Originally Posted by
Captain Fred Archer
Marty,
Ahhhhh, ha, ha, ha! It keeps getting better and better! Al is an adult friend of thirty years?! That explains a whole bunch of things that were actually bothering the heck out of me.
No, Al is not 30 he and I are 50! What kids we are! Cody is the adult on the boat. He is respectful, polite, never talks back (almost) and dosen't curse and he does what he is told. Guys who come on the boat alway complements me on how well he handles everything and how well mannered he is. That's the way I raised him. I try to watch my language, but after a maddening week at work, its nice to let it all out on the boat. you'll laugh, Alfred is a hair cutter in a highend salon, he talks all day with the ulta rich and is the nicest, politist guy and would never think he had a trash mouth like on the boat.

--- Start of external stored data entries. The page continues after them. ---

trigonal Ir₃PdSn₂₈Y₈ (P3m1, No. 156) by ML-r²SCAN => lowest plasmon 14.0 eV
tetragonal Ni₃PY (I4mm, No. 107) by ML-r²SCAN => lowest plasmon 16.7 eV
cubic AsNbV (I-43d, No. 220) by ML-r²SCAN => lowest plasmon 21.4 eV
La3Ni4PRu2 (Cmcm) by ML-r²SCAN => lowest plasmon 12.7 eV
Sc2MgFe4Ga (P4/mmm) by ML-r²SCAN => lowest plasmon 14.7 eV
orthorhombic Al₄Mg₅Pt₄ (Pmn2₁, No. 31) by ML-r²SCAN => lowest plasmon 15.8 eV
tetragonal CaMg₄Pd₂ (P4₂/mnm, No. 136) by ML-r²SCAN => lowest plasmon 8.7 eV
monoclinic GaLa₄PSe₂ (P2/m, No. 10) by ML-r2SCAN+rVV10 => lowest plasmon 12.2 eV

Estimates, from a fitted model

# ML-estimated Debye temperature θ_D [K]; ML-estimated melting point [K]; ML-estimated formation enthalpy [eV/atom]
V0.86Ta0.14: 331 2059 -0.05
Cs2Cr3Bi3: 122 1070 -0.19
Sr2Sb5Cu6: 230 1177 -0.38
MgSb2Se4: 189 914 -0.58
Cd2SnIr: 213 1160 -0.20
Sc2W3Sn4 (P41212): 297 1747 -0.27
KRh2: 242 1257 0.11
YbPd4Ge12: 223 968 -0.33
RbSb2AsSe10: 153 694 -0.29
Sr2Cr3(PO)2: 370 1791 -1.61
CdMg2Bi2: 156 733 -0.22
NbSe1.42Ni0.58: 262 1544 -0.82
In1.014Rh0.5684Pd0.2436Au0.172: 245 1366 -0.50
Zr5Ge2.69Ru0.31: 343 2316 -0.87
Zn0.79Mg0.21O: 452 2117 -2.08
Tm2InPd2: 214 1559 -0.91
Ba0.89Ir4P11.94As0.06: 395 1853 -0.75
O7W2Zn2: 399 1457 -2.05
Ce2AgB3: 338 1741 -0.50
HoGe2Ni0.04Ir0.96: 251 1723 -0.81
Zr3Ti2In3: 290 1670 -0.37
Cu5SnY: 314 1237 -0.27
EuCrFeAs2: 246 1453 -0.70
Mn1.14Zn2.86 (P4/mmm): 358 1106 -0.07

Estimates, from a fitted model

Each compound, then its ML-estimated hardness [HV]
Cu<sub>0.48</sub>Cr<sub>0.48</sub>Ba<sub>0.015</sub>Ni<sub>0.029</sub>SbS<sub>0.996</sub> | 383
Sn<sub>2</sub>TeRuPb<sub>2</sub> (I-42d, tetragonal) | 201
Al<sub>2</sub>C<sub>3</sub> | 1101
Na4GeP4Au12 | 226
Sm<sub>2</sub>EuO<sub>4</sub> | 734
Mn<sub>7</sub>GeO<sub>12</sub> | 1026
BiPtHf | 385
FeAlO | 1080
Os<sub>0.89</sub>Pt<sub>0.11</sub> (P6<sub>3</sub>/mmc, hexagonal) | 629
Ni2.4Si0.4Al0.6 | 593
Ir<sub>7</sub>B<sub>3</sub> (P6<sub>3</sub>mc, hexagonal) | 1003
Co<sub>4</sub>GeC<sub>4</sub> | 1149
HfAl<sub>5</sub>CuSi<sub>2</sub>Ni<sub>5</sub> | 1008
NbHoB<sub>4</sub> | 1986
Hf<sub>0.8</sub>Ti<sub>1.2</sub>O<sub>4</sub> | 954
IrSmGe<sub>3</sub> (I4mm, tetragonal) | 382
Ag<sub>0.92</sub>Cu<sub>0.08</sub>Cl | 15.9
Ni<sub>6</sub>TiHf<sub>2</sub>B<sub>5</sub> | 1652
Ta<sub>0.24</sub>Nb<sub>0.76</sub>Co | 1157
CoMgMnSbSi | 656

Since I thought he was one of your kids' buddies, same age, it really bugged me the way that he talked smack to you, and first watching him have a schnit fit when the hook pulled on that first fish and he was madly blaming you and just about losing his mind - hell, you had left the scene long before! Remember, I was thinking that he was a kid and what he could have used right about then was a swift kick in the posterior instead of you being nice to him in spite of how he was behaving.
And then the outburst while he was "driving" and you were begging and pleading with him to turn, slow down, speed up, or whatever - I figured the rod would go in the holder when he said what he said and Al was gonna get conked, but you laughed instead. It all makes sense now. An old time buddy is a different deal - we probably all have ones whose behavior we tolerate and even laugh our arses off at when they lose it and go postal. Actually, I've known quite a few of that type, one of whom used to get so mad, he'd punch himself in the face - and no love taps, either. "Bam!" Then with blood pouring all over the place and he'd snap out it.
Al was just sick of hearing me say "RIGHT-RIGHT-RIGHT" for an hour and forty five minutes...tuff Al! I knew my complaint would get him fired up..my entertainment center!
I know that you know how to handle multiples and done right they are actually pretty boring after the initial bar bombing is over with. Like you, we left any unbit bars out while we fought the hooked fish, but believe it or not, once we started running monochromatic, all the same size and color bars that matched that day's "hatch", we wound up with full covers more times than not and if any bars "escaped", they got stomped on real soon.
Standard procedure was also to unhook caught tunas and flip the bar right back behind the boat, very short with the drag backed off a little. Down in Mexico we used to get a sort of "production line" of new fish that were following the hooked ones, I guess, nailing those near bars when they came up to the boat. This isn't for the faint of heart, but it often put considerable numbers of extra fish onboard and created what I guess you'd call "an extended multiple."
As I have said many times, the real test of a tuna spread is what happens when a school - and unlike the solitary or small pack pelagics, that's how tuna travel, in schools - is raised; hook 'em in bunches and you're doing it right. Hook 'em one or two at a time and you're doing something wrong and IMO that's usually only having a few of the right size and color lures out there that get bit and other stuff that the fish aren't feeding on and so, aren't interested in. That, and having a pile of the right "artificial chum" in your pattern for the fish to compete over when they come into your spread are two extremely important keys to maximizing the tuna multiples that you get shots at.
Other keys are to keep that auto driver tuned up and going and if Al's along, DON'T LET HIM DRIVE!
p.s. After watching the video a couple of times, I strongly suspect that the bar leader got badly chafed on the anchor line of that buoy that you were so worried about. If that was one of our little bars, the main leader was 300# (not for chafe protection, but for big fish) and nothing on a tuna could do that to it - at least, not that I have ever seen.
Fred, that was 400# leader material on the smoker lure the Bigeye had eaten, nothing light!
Just in from a customer, Matt Goldsworthy up in Northern California salmon country...23 alberts, all on The Little SuperBar like the one pictured. He said that the fish were stuffed with 1.5" sauries and 3" lantern fish and very few were caught by the other boats on the fish, some of whom were trolling "big", 6 or 9" bars and not getting bit on them. Think small!